The Verifiable Claims Task Force

A Task Force of the Web Payments Interest Group

Verifiable Claims Telecon

Minutes for 2016-01-08

Dave Longley is scribing.
Manu Sporny: Brad Hill has been a Security Engineer at PayPal, the FIDO Alliance, and is now at Facebook. He is also the co-Chair of the Web Application Security Working Group at W3C. He is here as an individual and is NOT representing WebApp Sec or his company in any capacity.
Manu Sporny: We'd like to talk with you today about the Verifiable Claims Task Force proposal and your thoughts, the conversation will be driven by you, whatever you want to talk about, we'd like to hear about. If there are any key questions we think were missed we can go over at the end.
Brad Hill: I've put down a lot of my thoughts here: [scribe assist by Manu Sporny]
Brad Hill: Sounds good. I've put down some of my thoughts in a Google doc, I've seen it's gotten a lot of readers and comments, it's as good of a way to start as any.
Manu Sporny: Ok, let's go through the doc first then.
Manu Sporny: Let's start with the problem statement.

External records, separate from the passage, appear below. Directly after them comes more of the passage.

Task: estimate the r2SCAN+rVV10 result for a (010)-oriented surface of monoclinic ZnB2Se4 (Pc, monoclinic).
Answer: surface energy per unit area 0.44 J m-2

Computed values

Formula	Case	Theory	Remark	Result
amorphous InGaZnO4 of low density (5.24 g/cm³)	In atom (neighbours O at 2.08, 2.09, 2.21, 2.23, 2.29 and 2.56 Å; nearest metal Zn at 2.84 Å; 5.76 Å from the defect) at an O vacancy (charge +1; the missing O was bonded to 1 In, 1 Ga and 1 Zn; nearest metals In at 2.3 Å, Zn at 2.6 Å, Zn at 2.8 Å, Ga at 2.9 Å and In at 3.1 Å)	r2SCAN	a learned potential made the glass; it may ionize in a larger cell; this form is never the stable one in HSE06	s contribution to the local spin moment in the PAW sphere 0.003 electrons; p contribution to the atom's net spin in its projector augmented-wave (PAW) sphere 0.000 electrons; d-orbital spin population in the atom's PAW sphere 0.000 electrons
gas-phase reaction TaCl5(PMe3) → TaCl5 + PMe3	-	a collision-limit estimate on ωB97M-V//PBE0-D3(BJ)	not checked against measurements	log10(k∞,max/s⁻¹) at 200 °C 3.4; log10(k∞,max/s⁻¹) at 300 °C 5.9; log10(k∞,max/s⁻¹) at 400 °C 7.7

Topic: Verifiable Claims Problem Statement

Brad Hill: I think it's fine. The thing that stood out to me was the part about not changing service provider without losing digital identity. A lot of the claims that are interesting have canonical issuers and I can't port them anyway.
Brad Hill: I'm not sure what's imagined by identity portability.
Brad Hill: Which of the three parties that you're porting claims between is unclear.
Manu Sporny: That hasn't been proposed as a work item (porting between issuers). The idea here is that there may be multiple issuers that say, for example, you've passed the SAT, GRE, or issuers for driver's license, passports, etc. There would only be one issuer for many of those like the US government. But for other things like learning credentials that say you've passed a particular credential there would be lots of issuers. When we're talking about portability, we're saying that once a credential has been issued to an individual or organization, they can choose where to store that credential. It's the user's choice ... a digital wallet, a online service, etc. And they can change it.
Manu Sporny: Does that clear that up?
Brad Hill: Yes.
Manu Sporny: Now that that's clear are there any concerns?
Brad Hill: There are some questions about trust like is the trust proprietary or are the technologies, etc? But we can talk about that later.
Brad Hill: Otherwise no.
Brad Hill: I think the statement that "there is no standard that makes it easy for users to assert qualifications to a service provider" isn't entirely accurate. If you look at SAML for instance, tech that has been used to transfer claims for rights and entitlements, used in the education sector, etc. I think it's been used in a number of places and it would be worth doing some more tech history around SAML and what that ecosystem looks like and looked like and if it didn't catch on where it's worth mentioning as a viable competitor today, the reasons why/why not would be good. Finding out about systems in Europe and educational systems would be good. Maybe there isn't a user centric version of that, but there are service centric ones that meet that claim.
Manu Sporny: Certainly SAML is one of the techs we will do a deep dive on in the task force.
Manu Sporny: There are places where SAML is widely deployed like you said, they have said that it's not ideally suited for some of the types of use case they have. So we have talked with very large orgs in the education sector that have SAML deployed who have said it's not viable.
Manu Sporny: But you're saying do a very deep dive with SAML and talk about what's not working and the pitfalls, etc.
Brad Hill: Yeah.
Manu Sporny: Can you think of any other systems that are similar to SAML in this respect? Cross-industry standard that can express and exchange claims?
Brad Hill: OAuth is similar but if you want to look at the history of large scale efforts for exchanging this type of info SAML is the best case to look at.
Manu Sporny: So we should rework the problem statement to talk about SAML.
Brad Hill: If I'm a CTO somewhere and I've been around for a while and I've spent 10s of millions of dollars and I've seen SAML then I want to see in the problem statement what would make this new tech more successful than SAML.
Manu Sporny: Ok, any other concerns with the problem statement?
Brad Hill: No, makes sense.
Manu Sporny: Makes sense that it's something we should look into or do you feel that something positive won't come out of it?
Brad Hill: I think that this is something people have wanted for a long time. It's an obvious way we interact in the real world and we want to bring it to the digital world and there are challenges and difficulties in doing that so I've tried to highlight some of those in the google doc. I'd like to help make this attempt more successful. It's something to attempt or at least desire.
Manu Sporny: We're very thankful for that document and we're going to be taking what you wrote and what others wrote in an output from the task force on things to look out for.
Manu Sporny: Ok, let's go with general concerns about user-centric architectures next.
Manu Sporny: Have you had a chance to read some of the feedback/comments in the google doc you wrote yet?
Manu Sporny: If not, we can talk about fraud and abuse section.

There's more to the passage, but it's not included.